Stephanie Lake, Harriet Ritchie, Joseph Simons, Connected, Chunky Move Stephanie Lake, Harriet Ritchie, Joseph Simons, Connected, Chunky Move
photo Jeff Busby
NOT SO MANY YEARS AGO, REUBEN MARGOLIN MET A MAN IN SWITZERLAND OBSESSED WITH JIGSAW PUZZLES. THE MAN LIVES IN A MANSION WHERE MORE THAN A DOZEN ROOMS ARE FILLED WITH THE THINGS. THOUSANDS OF PUZZLES—OF DIFFERENT TIME PERIODS AND GENRES, SOME SELF-MADE. HE TOLD MARGOLIN THAT IN HIS VIEW, EVERYTHING IS A JIGSAW PUZZLE. EVERYTHING FITS WITH SOMETHING ELSE. NO, SAID MARGOLIN. EVERYTHING IS A WAVE.

At that point, says Margolin, “it occurred to me that whatever you're really into, you start to see that everywhere. So the more I've gotten into waves, the more I see patterns everywhere.”

Waves are Margolin's world. From his studio in Emeryville, California, the 40-year-old creates intricate kinetic sculptures that employ thousands of moving parts to embody the waves that occur across the natural realm. He visited Melbourne recently to deliver the sculpture he's devised for Chunky Move's Connected, a work which will see dancers harnessed into one of the artist's complex moving wave-machines.
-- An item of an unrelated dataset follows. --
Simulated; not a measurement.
{"formula": "Ba2ZnAsP", "space_group": "Pmmn", "property": "effective masses", "method": {"name": "r²SCAN+rVV10 without spin–orbit coupling or phonons, as the bare bands' conductivity masses, averaged over each edge's carriers at 300 K", "program": "The DFT code and BoltzTraP2 26.3.1"}, "notes": ["A carrier's mass is the harmonic mean over directions.", "The distance to the next band is the least at one k-point, among the states within 0.1 eV of the edge.", "Coordinates of k are in the reciprocal axes of the conventional cell."], "caution": "Some of these results are doubtful; see the notes after them.", "structure": {"origin_choice": 2, "cell": {"a": 4.303, "b": 8.47, "c": 8.092}, "sites": [["Ba", "4e", 0.25, 0.0188, 0.2283], ["Zn", "2a", 0.25, 0.25, 0.5916], ["As", "2a", 0.25, 0.25, 0.8921], ["P", "2b", 0.25, 0.75, 0.5544]], "relaxed_in": "r²SCAN+rVV10", "starting_structure": "a calculated one from the Alexandria database"}, "values": {"electron_mass_mₑ": 0.45, "electron_masses_by_direction_mₑ": {"along a": 0.26, "along c": 0.68, "along b": 0.69}, "electron_density_of_states_mass_mₑ": 0.98, "effective_density_of_conduction_states_at_300_K_per_cm3": 2.4e+19, "conduction_bottom_at": "Γ", "distance_to_the_next_conduction_band_eV": 0.0, "hole_mass_mₑ": 0.38, "hole_masses_by_direction_mₑ": {"along a": 0.14, "along b": 1.4, "along c": 5.8}, "hole_density_of_states_mass_mₑ": 0.96, "effective_density_of_valence_states_at_300_K_per_cm3": 2.3e+19, "valence_top_at": "zone-boundary point k = (0, 0, 0.5)", "distance_to_the_next_valence_band_eV": 0.33}, "ground_state": {"method": "r²SCAN+rVV10", "program": "dft", "energy_above_hull_meV_per_atom": 33, "magnetic_order": "none"}, "notes_on_the_results": {"notes": ["HSE06 puts the conduction bottom at zone-boundary point k = (0.5, 0.5, 0.5), so the electrons' masses may differ from these.", "The gap of these bands, 0.29 eV, is well under HSE06's with spin–orbit coupling, 0.63, so a light band's mass is probably too light.", "The remaining notes are on the crystal's structure and ground state.", "In r²SCAN+rVV10, a gap as narrow as this crystal's is often half the real one, or less."], "on_the_method": {"known_error": "These bands' gap is far from HSE06's, which our tests don't cover, and a light band's mass can then be off by a factor of two or more."}}, "run_times": {"this_property": ["r²SCAN+rVV10 single point with band energies, 6 runs (10 atoms, 72 k-points): from 8 s (bands at 45 k-points) to 36 s (bands at 320 k-points) on 16 vCPUs, summing to 1.9 min.", "BoltzTraP2, band interpolation and Boltzmann transport (10 atoms, 4 bands, 716 irreducible k-points): 22 s on 4 vCPUs (AMD EPYC).", "Together these used 32 vCPU-minutes."]}}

It's hard to spend much time in Margolin's company without finding yourself subtly affected by this notion of waves. “Anything that cycles can be expressed as a wave, and everything cycles. Everything goes around and around. The best way to describe something that cycles is a wave.”

He points to a door and calls it a wave. I have no idea what he means. “It opens and shuts, it opens and shuts,” he says. “But it opens and shuts more in the daytime and less at night. If you plotted that, the best way to understand that door opening and shutting is as a wave-form.”

Marnie Palomares, Gideon Obarzanek, Connected in rehearsal Marnie Palomares, Gideon Obarzanek, Connected in rehearsal
photo Jeff Busby
The path that has led Margolin to where he is today would seem anything but wave-like: he enjoyed the challenges of geometry in high school and began studying maths at college. In his second year he switched majors to geology (“because I wanted to go camping”). The following year he changed focus again, to anthropology; finally, deciding he wanted to be a poet, he graduated in English. Not long after, he studied classical painting in Italy and Russia.

And yet, Margolin says, he was always making kinetic art. At eight he would craft little duck puppets and marionettes and try to sell them at craft fairs. “I've always liked making things. I keep coming back to the fact that I like cutting a piece of wood with a handsaw. That's about as good as it gets. There's nothing more grounding than having a two-by-four on a sawhorse and just cutting. It's great.”

While still pursuing a possible career in painting, Margolin became obsessed with a caterpillar. The unique undulations of the creature fascinated him, and he wondered how they could be reproduced. He ended up spending five months devising a small mechanical sculpture inspired by the caterpillar; he's now made three different versions, but says that he still hasn't quite nailed it. “I think I will. Maybe I'm still working on it. Maybe every sculpture still has a little bit of caterpillar in it.”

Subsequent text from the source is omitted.